**EXERCISE BRIEF**:
Since only a count is wanted, work out how many lines in the material below contain the word "scattering" and return that number.

**DATA SUPPLIED**:
DFT results

Formula & Space group & System & Functional & Remark & Result \\
\hline
CaS$_3$ & Pmm2 & - & GGA-PBE & doubtful & density of states within about 0.2 eV of the Fermi level 0.158 states/eV per atom \\
CNbTa & P2/m & (001) biaxial strain, ε = -0.5% & GGA-PBEsol & - & lattice constant a 4.908 Å; lattice constant b 3.087 Å; lattice constant c 5.392 Å; density 11.62 g/cm³; mean distance to the nearest neighbour 2.173 Å; shortest distance from C to its first shell of neighbours 2.173 Å \\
Computed values

r²SCAN+rVV10 gives the etch step SOCl2(g) → Cl (on 1 Ti) + SOCl (on 1 O and 1 Ti) (SOCl2 breaking its S-Cl bond) on bare (101) surface of anatase TiO2 (1.16 nm² slab model) a Cl-S distance at the transition state (a bond that the reaction breaks) of 2.61 Å.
Calculated properties

With binary-encounter-Bethe (BEB) theory on Hartree-Fock orbitals with an ωB97M-V threshold, we obtain for gaseous Si(OEt)2 (name: diethoxosilicon) (remark: not checked against measurements) a peak total electron-impact ionization cross section of 16.2 Å² and an electron energy at the peak of the ionization cross section of 79 eV.
With binary-encounter-Bethe (BEB) theory on Hartree-Fock orbitals with an ωB97M-V threshold, we obtain for gaseous MoO2 (name: molybdenum dioxide) (remark: not checked against measurements; Hartree-Fock's electronic state may differ from DFT's) a peak total electron-impact ionization cross section of 7.37 Å² and an electron energy at the peak of the ionization cross section of 88 eV.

DFT results

## L10 PdZn
r2SCAN results
theoretical density: 10.25 g/cc
energy relative to competing phases: -69 meV per atom
E_coh: 3.38 eV per atom
density of states at the Fermi level: 0.20 per eV per atom

## Na₂BaW₂O₈ (space group R3̄, no. 148)
HSE06 results
computed minimum vertical gap between the valence and conduction bands: 6.85 eV
computed fundamental gap including spin–orbit effects: 6.65 eV

## K₄BaZn₆P₆ (space group P312, no. 149)
r2SCAN results
total magnetic moment per atom: 0.00 μ_B/atom

## Ge₂Si₂BrCl (space group P3̄m1, no. 164), temperature: 300, bands: hse06, carriers: electrons, doping: 19
derived from HSE06 and from r²SCAN's bands fitted to HSE06's (with spin-orbit coupling) results
computed fundamental gap including spin–orbit effects: 1.23 eV

## MgNiMnF6 (space group Pna21), (012) surface
r²SCAN+U results
specific surface energy: 0.76 J/m²

## Ga₂Ge₂O₇ (space group C2/m, no. 12)
HSE06 results
computed band gap E_g: 4.48 eV

## HfZrBe₄ (space group P6/mmm, no. 191)
PBEsol results
computed band gap E_g: 0.00 eV

## Ra2HgSn (space group Fm-3m), temperature: 600, bands: hse06, carriers: holes, doping: 19
AMSET without the carriers' screening of phonons (r²SCAN's bands fitted to HSE06's, with spin-orbit coupling) results
POP share of the total hole scattering rate at 600 K (pure crystal): 82 %
Fröhlich scattering rate for holes in the pristine material at 600 K: 57.2 per ps
σ (p = 10¹⁹ cm⁻³, 600 K, AMSET): 344 S/cm
AMSET-predicted Seebeck coefficient α at n_h = 10¹⁹ cm⁻³ and T = 600 K: -198 μV/K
DFT results

## Co$_2$Fe (C2/m), -1.5% uniaxial strain along [001]
MEAM (force field) results
E$_{strain}$: 2.912 meV/atom
axial stress under uniaxial loading (tensile positive): -5.659 GPa

## C15 ScAl2 (Fd-3m), +3% biaxial strain in the (001) plane
PET-OMat-S (machine-learned potential) results
E$_{strain}$: 19.51 meV/atom
average in-plane stress (tensile positive): 5.381 GPa

## C54-titanium disilicide, -0.8% biaxial strain in the (010) plane
PET-MAD-S 1.6 (machine-learned potential) results
E$_{strain}$: 2.261 meV/atom
average in-plane stress (tensile positive): -3.383 GPa

## BaK$_2$Si$_4$ (Ima2), +1.5% biaxial strain in the (001) plane, other dimensions held
CHGNet 0.3.0 (machine-learned potential) results
remark: doubtful: it relaxed to a cell whose proportions differ from the given one's by over 8%
E$_{strain}$: 1.612 meV/atom
average in-plane stress (tensile positive): 0.551 GPa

crystal, space group, theory, remark, magnetic moment [μB/atom]
VBaO3, Cmc2_1, r²SCAN+U, the magnetic order is undecided, 0.20
ZrCeSb, I4/mmm, r²SCAN, -, 0.00
KNaAg2C2O6, P1, r²SCAN, -, 0.00
Ba2LiNaH6, P-6m2, r²SCAN, -, 0.00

Simulation summary

methylated amorphous SiO2 (a model of SiOCH), with 2.8 Si-CH3 and 1.4 OH per nm², reaction Ru(tmm)(CO)3 → Ru(tmm)(CO)2* + CO (Ru(tmm)(CO)3 = tricarbonyl(trimethylenemethane)ruthenium) at a full inhibitor layer of HCOOH (bound by HCOOH + OH* → CHO2* + H2O; 1.4 per nm²), less one molecule per cell,, 1.45 nm² cell, gas at 10 Pa by transition-state theory on ωB97M-V//r2SCAN+rVV10 (remark: not checked against measurements; one patch of a glass that a learned potential made; the slab may have a lower form; with estimated vibrations) → Arrhenius desorption energy E_des of the gaseous product, T = 250 °C 0.22 eV, log10 of the first-order rate constant for desorption of the gaseous product in s⁻¹ at 250 °C 11.9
## C24H12B2N4S4 in P-1, at 2 GPa
r²SCAN+D3(BJ) results
lattice constant a: 7.578 Å
lattice constant b: 7.972 Å
lattice constant c: 9.236 Å
density: 1.694 g/cm³
mean distance to the nearest neighbour: 1.230 Å
shortest distance from C to its first shell of neighbours: 1.078 Å
experiment: C24H12B2N4S4 (P-1): a = 7.862, b = 8.386, c = 9.745 Å (173 K, X-ray diffraction, on the paper's own axes)

## Pb in I4/mmm
r2SCAN results
volume: 31.1 Å³/atom
experiment: Pb (Fm-3m): volume 30.33 Å³/atom (diffraction)

## AgSb2F12 (silver(II) hexafluoroantimonate) in #2, biaxial ε∥ = -1.6%, (001) plane
rVV10 results
remark: doubtful: the average over energy may be far from the value at the Fermi level itself, and can even change the other way
density of states within about 0.4 eV of the Fermi level: 0.264 states/eV per atom

## C10H6N2O4 in #2
DD-RSH-CAM results
calculated smallest direct gap: 4.216 eV

## Al6Te2Se3S in #156, biaxial ε∥ = +1%, (0001) plane
PBEsol+D3 results
electron effective mass: 0.44 m_e

## Cu2AuGaSe4 in #121, biaxial ε∥ = +2%, (100) plane
vdW-DF2 results
remark: doubtful: the average over energy may be far from the value at the Fermi level itself, and can even change the other way
density of states within about 0.2 eV of the Fermi level: 0.610 states/eV per atom

## CTe2 (carbon ditelluride) in #167
rVV10 results
volume: 33.4 Å³/atom

## Mg4NiRhPd2Sb4 in #23
PET-OMat-S (machine-learned potential) results
formation energy: -0.48 eV/atom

**RESULT**:
2